Multipath is doing this way for all the configurable parameters like 
get_prio/get_uid/pgpolicy etc.
So my questions is: 
Is this sequence of loading reasonable?

And by the way,  all controllers' default value for no_path_retry 
are set to NO_PATH_RETRY_UNDEF except COMPAQ/HP HSV and EMC clariion.
So HP HSV might have the same problem as well,with HP HSV's no_path_retry
 default value being 60.

Comment 3 Ben Marzinski 2007-10-29 20:49:04 UTC

I have a few questions about this.  Is there only one path to the device?  The
no_path_retry parameter should only effect operation when the last path is
removed. If there are still active paths, and you are queuing IO until the
no_path_retry limit is reached, then that is a problem all by itself.

However, the configuration loading order in not a problem. First multipath tries
to load from the multipath specific parameters, then the controller specific
parameters, then the parameters specified in the defaults section of the config
file. If none of these set a value for the parameter, then it uses a sensible
compiled in default.

hwtable.c sets some compiled in controller specific defaults.  These are checked
 along with the user defined controller specific parameters. However, user
supplied parameters are given priority.
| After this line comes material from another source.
TaTi2In3Ge3 (I4mm) / ML-r2SCAN / small-sphere absorption in water over the 700–1350 nm range 3.87 μm²/μm³
SrMgZr2Sc (Fm-3m) / ML-r2SCAN / small-sphere absorption in water over the 700–1350 nm range 5.20 μm²/μm³
Y2ZrHfN4 (P2/m) / ML-r2SCAN / small-sphere absorption in water over the 700–1350 nm range 3.86 μm²/μm³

So, user supplied parameters in the 
devices section of the config file overwrite the compiled in ones for that
controller.  I am assuming that you set no_path_retry in the defaults section of
the config file.

Comment 5 Tom Coughlan 2010-03-05 18:31:46 UTC

No reply for over 2 years, and no other reports like this. Closing.